At lunch, I sit at the one end of the table, Piers at the other—like mom and dad. Between us is about ten feet and ten other people. Was it Piers idea to sit as far away from me as possible? Hard to say. Anyway, Ian Craig has decided to sit on my right so we can have a nice little conversation over the pasta salad and fresh fruit. Just to get things going, I mention to him, as I’m passing him the pasta bowl, that I understand that one of the reasons he started Sarara was because he’d seen a couple of elephants being slaughtered by shifta.

“Ten, actually,” he says.

“Ten shifta?”

“No…” Dramatic pause. “Ten elephants.”

Ah. Can you imagine?
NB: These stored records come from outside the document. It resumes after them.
- Ba4 Bi1 O1 P1 (I4mm): PBEsol E_f -1.50 eV atom⁻¹
- Ga1 Ge1 Na1 S4 (I-4): PBEsol E_f -0.71 eV atom⁻¹
- LiBa4AuC2O10 (I-42m): PBEsol E_f -2.18 eV atom⁻¹
- t-ZrO2, +3% uniaxial strain parallel to [100]: PET-MAD-S 1.6+D3(BJ) (machine-learned potential) E(ε) − E(0) 7.915 meV per atom, uniaxial stress (+ tensile, − compressive) 7.365 GPa
- Ag2 In1 Ta1 (F-43m): SCAN mean atomic volume 18.2 A^3/atom
- Bi3InS6 (R3m): vdW-DF-cx (remark: doubtful: it includes the strain energy of another functional's geometry) E_f -0.51 eV atom⁻¹
- As1 Pt1 (P-3m1): PET-OMat-S (machine-learned potential) (remark: without LO-TO splitting) highest phonon wavenumber at q = 0 (without LO–TO splitting) 235 cm⁻¹
- Ag1 Zn2 Zr1 (F-43m): MS-B86bl density of states N(E) averaged over approximately E_F ± 0.2 eV 0.361 states/eV per atom, average band velocity magnitude at E_F 6.496 10⁵ m/s
- rhombohedral LaAlO3, +1.2% uniaxial strain parallel to [1-100]: r²SCAN average lateral strain -0.280 %
- YSn2N3 (P-3m1): HSE06 G_Hill 40.53 GPa, Hill Young's modulus E_H 111.9 GPa, elastic constant C11 240.6 GPa, elastic constant C12 119.8 GPa, elastic constant C13 102.8 GPa, elastic constant C33 274.4 GPa
- wurtzite GaN (P63mc), +1.5% shear strain between [0001] and [1-100]: r²SCAN E(ε) − E(0) 0.772 meV per atom, shear stress σ_s 1.446 GPa
- Sc2 Zn1 Zr1 (P4/mmm): HSE06 theoretical energy band gap 0.00 eV
- Cd3 Te4 Zn1 (P3m1): LDA elastic constant C13 33.95 GPa, elastic constant C33 83.70 GPa, elastic constant C44 12.08 GPa, Poisson's ratio (Hill) 0.361, longitudinal sound velocity v_l (polycrystalline) 3.389 km s⁻¹, polycrystalline transverse sound velocity 1.578 km s⁻¹
- BaMgSbH (P3m1): PBEsol lowest zone-center optical phonon frequency (negative if imaginary) 89.00 cm⁻¹, average ε_∞ 9.530, directionally averaged long-wavelength refractive index 3.087
- Ca1 In1 Zn2 (Fm-3m): WC lowest zone-center optical phonon frequency (negative if imaginary) 113.2 cm⁻¹
- Cu2 Ge1 O6 Sn1 (Pmm2): LDA+U (remark: not the ground state) theoretical energy band gap 0.69 eV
[PBE] vanadium(IV) oxide(R), (001) facet, 7.1 Å film: mean nearest-neighbour (NN) spacing = 1.836 Å, extent of the slab's atomic coordinates along the surface normal = 5.666 Å, separation of the closest pair of atoms = 1.772 Å
[PBEsol] orthorhombic HfZr₂N₃ (Immm), (001) facet, 19.3 Å film: surface energy σ = 2.8 J m⁻²
[PET-OMAD-S (machine-learned potential)] monoclinic AlB₅N₆ (Cm), nanosheet, 1 layer (remark: doubtful: it includes the strain energy of another functional's geometry): ΔHf = -1.1 eV per atom
[GLLB-SC] orthorhombic ordered SnS₀.₅Se₀.₅ (Amm2): calculated electronic band gap = 0.8 eV
[PBE] trigonal In₂GaSb₃ (P3m1), neutral Ga-on-In antisite defect (GaIn) (site 1 of 2), 24-atom cell: average displacement of first-nearest-neighbor atoms away from the defect site = -0.119 Å, largest displacement of a host atom = 0.134 Å
[PBE] rhombohedral GaInO₃ (R3c): volume = 12 Å3/atom [measured: GaInO3 (P63/mmc): volume 11.42 Å³/atom (diffraction)]
[PBE] Ga6AsP2Sb3 (P31m), (10-10) surface, 6.2 Å film: calculated electronic band gap = 0.5 eV
[rev-vdW-DF2] Ti2RuCu (P4/mmm): D(E) averaged from about 0.2 eV below to about 0.2 eV above EF = 0.983 states/eV per atom, average electron speed at the Fermi level = 2.572 10⁵ m/s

In the lab, PtTe2 (P-3m1) shows a formation enthalpy of -14 kcal/mol (298 K). When platinum ditelluride (PtTe2) (space group #164) is calculated with r²SCAN+rVV10, the formation enthalpy is -0.43 eV per atom.

When In3Se2 (space group R-3m) is calculated with r2SCAN, the lowest principal value of ρe-ph at 300 K from r2SCAN with any correction for spin-orbit interaction is 41.48 uOhm cm.

When Pd8In2Te (space group P4/mmm) is calculated with r2SCAN, the magnetic moment per atom is 0.00 Bohr magnetons per atom.

When ScTiSb (space group #139) is calculated with r²SCAN+rVV10, the formation enthalpy is -0.82 eV per atom.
Calculated properties

Ag$_{4}$Pd$_{3}$ (Immm) | HSEsol | computed E$_{g}$ 0.00 eV
AcBrFI (R3m), 2D sheet, 1 layer | LDA (VWN) | computed E$_{g}$ 3.48 eV
ordered Hf$_{0.5}$Ti$_{0.5}$N (P6$_{3}$/mmc) | DFT (r2SCAN) | computed E$_{g}$ 0.00 eV
MoTa, film with its surfaces parallel to the (001) planes, about 11 Å thick ({110} on the underlying cubic axes), with Ti for the outermost Ta | hybrid DFT (HSE06) | computed E$_{g}$ 0.00 eV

Calculated properties

formula	symmetry	case	theory	remark	result	measured
GeSnTe<sub>4</sub>	-	atomically thin sheet	PBE+D3(BJ)	doubtful	density of states within about 0.2 eV of the Fermi level 0.553 states/eV per atom	-
monoclinic PdNi<sub>3</sub>Ge<sub>2</sub>Si<sub>2</sub>	Pm, monoclinic	+1.5% biaxial strain in the (010) plane, other dimensions held	AM05	-	density of states within about 0.2 eV of the Fermi level 0.322 states/eV per atom	-
L10 NiPt	-	-	WC	-	density of states within about 0.2 eV of the Fermi level 1.501 states/eV per atom; spin polarisation near the Fermi level -57.30 %; largest spin moment on one atom 0.776 μB	Ni0.5Pt0.5 (alloy, Fm-3m): ordered moment 0.28 μB (for Ni, magnetic diffuse neutron scattering)
CoCu	P-6m2	-0.8% biaxial strain in the (10-10) plane	WC	-	density of states within about 0.2 eV of the Fermi level 1.032 states/eV per atom; mean Fermi velocity 3.140 10⁵ m/s; spin polarisation near the Fermi level -65.99 %; largest spin moment on one atom 1.621 μB	-
orthorhombic WMo	Cmme, orthorhombic	at 3 GPa	PBE	-	density of states within about 0.2 eV of the Fermi level 0.547 states/eV per atom; mean Fermi velocity 7.437 10⁵ m/s	-
hexagonal WSiC<sub>2</sub>	P6<sub>3</sub>mc, hexagonal	+3% uniaxial strain along [11-20], other dimensions held	PBE	-	density of states within about 0.2 eV of the Fermi level 0.344 states/eV per atom; energy relative to the unstrained cell 11.79 meV/atom; uniaxial stress, positive in tension 11.18 GPa	-
rhombohedral Pd<sub>3</sub>In<sub>2</sub>PCl	R3m, rhombohedral	at 2.5 GPa	PBEsol	-	density of states within about 0.2 eV of the Fermi level 0.352 states/eV per atom	-
C11b Cr2Al	I4/mmm	-	WC	-	density of states within about 0.2 eV of the Fermi level 0.852 states/eV per atom; mean Fermi velocity 2.760 10⁵ m/s	-
orthorhombic Mo<sub>3</sub>Ir	Pmm2, orthorhombic	on the lattice of Ru3Ir	LAK	-	density of states within about 0.2 eV of the Fermi level 0.913 states/eV per atom	-
monoclinic IrRuNi<sub>2</sub>Si<sub>4</sub>	Pm, monoclinic	-	PBEsol	-	density of states within about 0.2 eV of the Fermi level 0.348 states/eV per atom	-
rhombohedral CoGe	R-3m, rhombohedral	-0.5% biaxial strain in the (11-20) plane	rev-vdW-DF2	-	density of states within about 0.2 eV of the Fermi level 0.834 states/eV per atom; mean Fermi velocity 3.432 10⁵ m/s; spin polarisation near the Fermi level -14.87 %; largest spin moment on one atom 0.172 μB	-
orthorhombic Sr<sub>2</sub>PtO<sub>2</sub>S<sub>2</sub>	Imm2, orthorhombic	+1% uniaxial strain along [001]	PBE	doubtful	density of states within about 0.2 eV of the Fermi level 0.118 states/eV per atom	-
monoclinic GaSiGe<sub>2</sub>	P2, monoclinic	-	LDA	-	density of states within about 0.2 eV of the Fermi level 0.358 states/eV per atom; mean Fermi velocity 10.58 10⁵ m/s	-
tetragonal RuNb<sub>2</sub>N<sub>3</sub>	I4/mmm, tetragonal	-	LDA	-	density of states within about 0.2 eV of the Fermi level 0.508 states/eV per atom	-
RuNiCu2	P4/mmm	at 6 GPa	revPBE	-	density of states within about 0.2 eV of the Fermi level 1.262 states/eV per atom	-
TlAlAs2	P4/mmm	-	PBE+D3(BJ)	-	density of states within about 0.2 eV of the Fermi level 0.391 states/eV per atom	-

compound	space group	functional	formation enthalpy [eV atom⁻¹]
orthorhombic Ni₇B	Pnma, orthorhombic	r2SCAN meta-GGA	-0.06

Simulation summary

Calculations on an In atom (neighbours O at 2.11, 2.12, 2.14, 2.14 and 2.36 Å; nearest metal Ga at 3.03 Å; 5.39 Å from the defect) at an O vacancy holding one H (charge 0; as H on metal; the missing O was bonded to 1 In, 1 Ga and 1 Zn; nearest metals Zn at 1.7 Å, Ga at 1.9 Å, In at 2.8 Å, Ga at 3.2 Å and Zn at 3.7 Å) in low-density amorphous InGaZnO4 (4.75 g/cm³) with r2SCAN (remark: a learned potential made the glass; it may ionize in a larger cell; this form is never the stable one in HSE06) yield a l = 0 component of the spin population in the atom's PAW augmentation sphere of 0.013 electrons, an α minus β p-electron population in the atom's PAW sphere of 0.005 electrons and a net spin of d character in the atom's projector augmented-wave sphere of 0.001 electrons.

He’s camping not far from here and in the middle of the night shifta with AK47s mow down ten elephants, hack up their heads to get at the tusks, and flee leaving tons of bloodied elephant corpses behind them. That must have been nasty.

Then he asks me a few questions about this expedition we’re on to follow in the footsteps of Osa and Martin Johnson. “My mum supplied them with ox wagons and supplies out of Larisoro (near Archer’s Post),” he says. “I remember her talking about them. She thought the woman, in particular, was quite remarkable.”

He tells me that the Northern Rangelands Trust, which is the NGO that facilitates the development of community-led conservation initiatives in Northern Kenya, like Lewa and Sarara, would like to get something going up by Lake Paradise but haven’t been able to make anything work. He’s wondering if perhaps Calvin, after he takes us up there, might be interested in doing something similar to his camp in the Mara. Wouldn’t that be great?

“Every time I go to Marsabit it’s just a massive surprise—in a good way,” says Ian. “There’s still this great paradise in the middle of the desert. It’s a beautiful, beautiful place. The trees, the forest—it’s all the same as when Martin and Osa were there. I think you’ll be quite amazed.”

And then he excuses himself from the table, has a word or two with Calvin, and leaves hurriedly with Piers. Like T. E. Lawrence headed for Damascus, off to conquer more enemies in the desert.